Connaught. If, however, they had held a higher rank than major, they were to be banished from Ireland. Papists who during the whole of the long war had never borne arms against the Parliament, but who had not manifested a 6 constant good affection' towards it, were to be deprived of their estates, but were to receive twothirds of the value in Connaught. Under this head were included all who lived quietly in their houses in quarters occupied by the rebels or by the King's troops, who had paid taxes to the rebels or to the King after his rupture with the Parliament, who had abstained from actively supporting the cause of the Parliament. Such a confiscation was practically universal. The ploughmen and labourers who were necessary for the cultivation of the soil were suffered to remain, but all the old proprietors, all the best and greatest names in Ireland were compelled to abandon their old possessions, to seek a home in Connaught, or in some happier land beyond the sea. A very large proportion of them had committed no crime whatever, and it is probable that not a sword would have been drawn in Ireland in rebellion if those who ruled it had suffered the natives to enjoy their lands and their religion in peace.1

The Cromwellian Settlement is the foundation of that deep and lasting division between the proprietary and the tenants which is the chief cause of the political and social evils of Ireland.

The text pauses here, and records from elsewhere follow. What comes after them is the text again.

Computed values

gaseous WCl(OH), name: chloro(hydroxo)tungsten by binary-encounter-Bethe (BEB) theory on Hartree-Fock orbitals with an ωB97M-V threshold (remark: not checked against measurements; Hartree-Fock's electronic state may differ from DFT's; a ground state's spin is unsure) => rate coefficient for ionization by electron impact (Maxwell–Boltzmann distribution, k_BT_e = 2 eV) 5.2e-16 m³/s, rate coefficient for ionization by electron impact (Maxwell–Boltzmann distribution, k_BT_e = 3 eV) 3.2e-15 m³/s, rate coefficient for ionization by electron impact (Maxwell–Boltzmann distribution, k_BT_e = 5 eV) 1.7e-14 m³/s, rate coefficient for ionization by electron impact (Maxwell–Boltzmann distribution, k_BT_e = 10 eV) 7.7e-14 m³/s
non-crystalline In–Ga–Zn oxide with [In]:[Ga]:[Zn] = 4:1:1, O atom (bonded to 4 In and 1 Zn at 2.02 to 2.46 Å), defect-free quenched configuration #3 by LAK on r2SCAN geometries (remark: such values missed their lab check; a learned potential made the glass; the sign means little, as η is near 1) => C_Q (e²qQ/h) of ¹⁷O 0.79 MHz
the aqueous cleavage of the Sn-O bond of Sn(CH3)(OH)2-OSn(OH)2CH3 (a cluster model of a tin-oxo resist) by HF with H3O⁺, 3 further explicit waters, etchant at 1 mol/L, its parts already together, an alternative to the lowest path found, a path on which the metal first binds the new group by ωB97M-V/C-PCM//B3LYP-D4 (remark: this method missed its lab check; the metal has fewer neighbors than in many solids, so may react far more easily than its film; the metal may hold too few waters; ωB97M-V's barriers on metals are below measured ones; forms with a further bridge, which can be much lower, were left out) => free energy of activation ΔG_act (25 °C, max. rise from reactants or any prior minimum) 67.4 kJ/mol
α-cristobalite SiO2(101) with 4.9 Cl per nm², reaction Cl* + BuSH → SBu* + HCl (BuSH = butanethiol), 1.63 nm² cell by ωB97M-V//r2SCAN+rVV10 (remark: not checked against measurements) => reaction energy with the products still adsorbed, referenced to the separated reactants -0.06 eV, ΔE_rxn (separated reactants → separated products) 0.21 eV, desorption energy of the gaseous by-product 0.27 eV
Al–CH3CH(CH2)CH3 bond cleavage in Al(CH3CH(CH2)CH3)2Br* giving Al(CH3CH(CH2)CH3)Br* + CH3CH(CH2)CH3* on the Al termination of Al3Ti(110) by RPBE//rev-vdW-DF2 (remark: this method puts whole depositions too far uphill) => reaction energy for separately adsorbed reactants and products -0.49 eV
an isolated pair of neutral Cl and K atoms, lowest electronic state found, spin-unrestricted by scalar-relativistic r2SCAN => expectation value of the total spin-squared operator S² at r = 1 Å 2.00, expectation value of the total spin-squared operator S² at r = 1.1 Å 0.00, expectation value of the total spin-squared operator S² at r = 1.2 Å 0.00, expectation value of the total spin-squared operator S² at r = 1.3 Å 2.00, expectation value of the total spin-squared operator S² at r = 1.4 Å 2.00, expectation value of the total spin-squared operator S² at r = 1.5 Å 0.00
hydroxylated m-HfO2(-111), OH_t = 2.3 nm⁻² and OH_br = 2.3 nm⁻² (t = terminal, br = bridging), reaction O-H* + Hf(OtBu)4 → O-Hf(OtBu)3* + tBuOH (first ligand exchange), surface cell area 1.31 nm² by ωB97M-V//r2SCAN+rVV10 (remark: r2SCAN+rVV10 missed its lab check on barriers; a higher saddle may lie on the way) => overall barrier height, largest energy difference between any state and a later, higher one, counting desorption 1.69 eV
magnesium aluminum silicide (MgAlSi) (Pnma, #62) by DFT-PBEsol (remark: not checked against measurements) => squared Drude plasma frequency (ħω_p)² along a 12.5 eV², squared Drude plasma frequency (ħω_p)² along b 49.7 eV², c-axis Drude plasma energy squared 37.4 eV²
B segregant at the Ti-terminated Ir(111)/TiN(111) coincidence interface, A = 1.02 nm² per solute, coincidence lattice of 16:13 surface meshes, azimuthal rotation 13.9°, TiN strained by 0.8% and 0.8% by DFT-PBEsol (remark: not checked against measurements; an idealized interface, with no sites tried inside the TiN) => segregation energy at the most stable site, relative to an interstitial site in bulk Ir (negative = favorable segregation) -0.94 eV
unmodified copper (111), ordered monolayer of the thiol C18H38S (R-SH → RS* + ½ H2, R = octadecyl), 3.64 molecules/nm², 1 per cell by rev-vdW-DF2 (remark: this kind of calculation missed its lab check; without the metal adatoms that real thiolates bind) => d_SAM (top uncoated-surface atom to top adsorbate atom, excl. H) 15.9 Å
Ba3Pb5 intermetallic (Cmcm, #63), after r2SCAN structural relaxation, unit cell with b < a < c by PBEsol + Boltzmann transport with a constant relaxation time (remark: the same calculation in r2SCAN missed its lab check on Hall coefficients for a constant mean free path) => ordinary low-field Hall coefficient R_H for B ∥ a at 295 K (negative for electrons) 9.37 ×10⁻¹⁰ m³/C, ordinary R_H (B ∥ b, B → 0, 295 K) 11.3 ×10⁻¹⁰ m³/C, low-field ordinary R_H (295 K, H ∥ c) 0.236 ×10⁻¹⁰ m³/C, ordinary Hall effect (OHE) coefficient averaged over orientations at 295 K (weak field, negative for electrons) 6.97 ×10⁻¹⁰ m³/C
Ca-Ta co-doped wurtzite GaN with 4.17% Ca and 2.08% Ta on the cation sites, cell and ions relaxed to zero stress, single Ga45Ca2TaN48 SQS cell by DFT-PBEsol (remark: not checked against measurements) => thickness-mode electromechanical coupling coefficient kt² 1.9 %
diamond cubic Si (Fd-3m), interstitial Re, charge -1, spin 1, about Td symmetry, nucleus: Si with 4 Si at 2.31 to 2.35 Å, 4.76 Å from the atom with the most spin, mean of 4 alike by PBEsol on HSE06 geometries (remark: sensitive to the k-mesh; the isotropic part lacks core polarization) => Si-29 contact hyperfine constant 3.87 MHz, silicon-29 dipolar hyperfine coupling constant (A∥ − A_iso)/2 0.14 MHz
nickel silicide (Ni2Si) (Pnma, #62), C trapped at a vacancy of Ni, minimum-energy V_Ni site, C neighbors: 3 Ni + 3 Si, incl. E_f(V_Ni), μ_C from CH4 consumed and H2 formed, μ_Ni from elemental Ni by r2SCAN+rVV10 on rescaled r2SCAN geometries (remark: not checked against measurements) => solution energy E_sol excluding zero-point energy 4.88 eV, heat of solution with the ZPE correction calculated in r2SCAN 4.31 eV
OSG (SiCOH) with two methyl groups per three Si atoms (modeled as Si27C18O45H54), reaction Si-O + H2O → Si-OH + H-O of one molecule with one Si-O bond, one bond chosen as representative, 1.63 Å long, coordination 3 O + 1 C at the attacked Si and 2 Si at the leaving O, angle at that O 145° by rev-vdW-DF2 on r2SCAN+rVV10 geometries (remark: the same calculation in r2SCAN+rVV10 missed its lab check on reaction energies; the glass is a bond-switching model) => net reaction energy E_rxn (reference: molecule in vacuum and empty glass matrix, negative values favorable) -0.05 eV
NiAl intermetallic (Pm-3m, #221), vacancy-mediated Pt diffusion, Ni-site substitutional–vacancy pair, vacancy also on the Ni site by DFT-r2SCAN (remark: this method missed its lab check) => activation energy of diffusion at a fixed vacancy concentration 2.95 eV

At the Restoration, it is true, the hearts of the Irish beat fast and high. Many had never rebelled against the sovereign; and of those who had taken arms, when the English Parliament announced its intention of extirpating Catholicism, by far the greater

1 Scobell's Acts of the Long Parliament (1652). See, too, the admirable work of Mr. Prendergast, The Cromwellian Settlement of Ireland—a book which

ought to be carefully studied by everyone who desires to understand the course of later Irish history.